I have been working on question #4 from this years IMO paper:(Note: the "IMO" is the "International Mathematical Olympiad")
4. The positive integers a and b are such that the numbers 15a + 16b and 16a - 15b are both squares of positive integers. Find the least possible value that can be taken by the minimum of these two squares.
Can anyone help me solve this?
The conditions given can be translated into 15a + 16b = c^2 and 16a - 15b = d^2 where a, b, c, and d are positive integers. You are asked to find what is the smallest that the smaller of c^2 and d^2 can be.
Let's try and translate all of this information into conditions on c and d. We know they have to be positive integers. The remaining conditions are that a and b have to be positive integers.
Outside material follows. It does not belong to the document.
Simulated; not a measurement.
{"series": "Loss of hfac from MCl3(hfac) as a radical, in the gas", "what_changes": "the central atom, M", "about": "These values are gathered from the members' own records, and the series may have further members that aren't given here. A pair of members is compared in the methods that have both. The methods disagree on it if two put it in opposite orders, each by more than any stated margin, and it's otherwise too close to tell if one is within that margin. Signs are counted likewise. A percentage is null where the mean size is within the margin. Agreement between methods doesn't show that they're right.", "quantities": [{"quantity": "the reaction's enthalpy at 298 K, in kJ/mol", "methods_and_checks": [{"for": ["TiCl3(hfac)", "ZrCl3(hfac)"], "about": "Single points, in Gaussian bases, on PBE0-D3(BJ) structures, with shared vibrational and spin–orbit terms. CCSD(T) is in a triple-zeta basis, with MP2's correction to quadruple zeta. A member may never have been made. The check that follows covers only the members that are marked as within it. On 30 measured transition metals' bond enthalpies (nearly all to F, Cl or methyl, and none of them to Zr or Hf), ωB97M-V is off by a mean of 18 kJ/mol (4.8%), and passes the marks that were set beforehand."}, {"for": ["SiCl3(hfac)", "GeCl3(hfac)", "SnCl3(hfac)"], "about": "Single points, in Gaussian bases, on PBE0-D3(BJ) structures, with shared vibrational and spin–orbit terms. CCSD(T) is in a triple-zeta basis, with MP2's correction to quadruple zeta. A member may never have been made. The check that follows covers only the members that are marked as within it. On 36 measured main-group bond enthalpies (nearly all to H, halogens or alkyls, and none of them to Ga or In), ωB97M-V is off by a mean of 10 kJ/mol (3.1%), and passes the marks that were set beforehand."}], "members": [{"member": "TiCl3(hfac)", "note": "ωB97M-V's reaction energy is 36 kJ/mol below CCSD(T)'s 385 (both electronic), so the main value is unsure.", "ωB97M-V": 338.5, "PBE0-D3(BJ)": 354.9, "r²SCAN-D4": 387.9, "ωB97M(2)": 371.3, "CCSD(T)": 374.5}, {"member": "ZrCl3(hfac)", "ωB97M-V": 489.0, "PBE0-D3(BJ)": 484.0, "r²SCAN-D4": 488.6, "ωB97M(2)": 494.7, "CCSD(T)": 493.1}, {"member": "SiCl3(hfac)", "ωB97M-V": 415.8, "PBE0-D3(BJ)": 386.8, "r²SCAN-D4": 379.6, "ωB97M(2)": 417.2, "CCSD(T)": 417.2}, {"member": "GeCl3(hfac)", "ωB97M-V": 286.1, "PBE0-D3(BJ)": 272.4, "r²SCAN-D4": 265.5, "ωB97M(2)": 300.1, "CCSD(T)": 299.7}, {"member": "SnCl3(hfac)", "ωB97M-V": 294.5, "PBE0-D3(BJ)": 283.4, "r²SCAN-D4": 285.8, "ωB97M(2)": 305.7, "CCSD(T)": 298.4}], "agreement": {"margin": 4.0, "all methods": {"on_each_member's_sign": {"agree": 5, "disagree": 0}, "on_each_pair's_order": {"agree": 8, "disagree": 1, "too_close_to_tell": 1}}, "PBE0-D3(BJ) against ωB97M-V": {"on_each_member's_sign": {"agree": 5, "disagree": 0}, "on_each_pair's_order": {"agree": 10, "disagree": 0}, "mean_difference": -8.48, "mean_absolute_difference_as_percent_of_the_mean_size": 4.1, "mean_absolute_difference_in_changes_between_members_as_percent_of_their_mean_size": 18.9}, "r²SCAN-D4 against ωB97M-V": {"on_each_member's_sign": {"agree": 5, "disagree": 0}, "on_each_pair's_order": {"agree": 9, "disagree": 1}, "mean_difference": -3.3, "mean_absolute_difference_as_percent_of_the_mean_size": 6.3, "mean_absolute_difference_in_changes_between_members_as_percent_of_their_mean_size": 36.3}, "ωB97M(2) against ωB97M-V": {"on_each_member's_sign": {"agree": 5, "disagree": 0}, "on_each_pair's_order": {"agree": 10, "disagree": 0}, "mean_difference": 13.0, "mean_absolute_difference_as_percent_of_the_mean_size": 3.6, "mean_absolute_difference_in_changes_between_members_as_percent_of_their_mean_size": 13.5}, "CCSD(T) against ωB97M-V": {"on_each_member's_sign": {"agree": 5, "disagree": 0}, "on_each_pair's_order": {"agree": 9, "disagree": 0, "too_close_to_tell": 1}, "mean_difference": 11.8, "mean_absolute_difference_as_percent_of_the_mean_size": 3.2, "mean_absolute_difference_in_changes_between_members_as_percent_of_their_mean_size": 15.0}}}]}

So, let's solve the above system of equations to express a and b in terms of c and d.
If you do this, and use the fact that 15^2 + 16^2 = 21^2, you get 21^2 a = 15 c^2 + 16 d^2. This is guaranteed to be positive, so the only other thing necessary is that a be an integer, i.e.
15 c^2 + 16 d^2 must be a multiple of 21^2. (Condition A)Solving for b gives 21^2 b = 16 c^2 - 15 d^2. This means that c^2 must be greater than (15/16)d^2, and that
16 c^2 - 15 d^2 must be a multiple of 21^2. (Condition B)Summarizing: the only conditions on the squares c^2 and d^2 are that they're positive, satisfy the inequality c^2 > (15/16) d^2, and satisfy conditions A and B.
Whenever you have a condition like A or B, it's useful to consider prime factors. The prime factors of 21^2 are 3 and 7. Let's work with 3 first. Since 3 divides 21^2 and 3 also divides 15 c^2, condition A tells us that 3 must also divide 16 d^2 and hence must divide d.
Now I'm going to stop giving you the solution and see if you can work out the rest for yourself. You should be able to show that Conditions A and B together are equivalent to a very nice and simple condition on c and d, so that you can tell exactly which numbers are possible values for c and d, and hence from that determine what the smallest possible value is for one of them.
Post another message here if you get stuck further along, or if something I said here wasn't clear.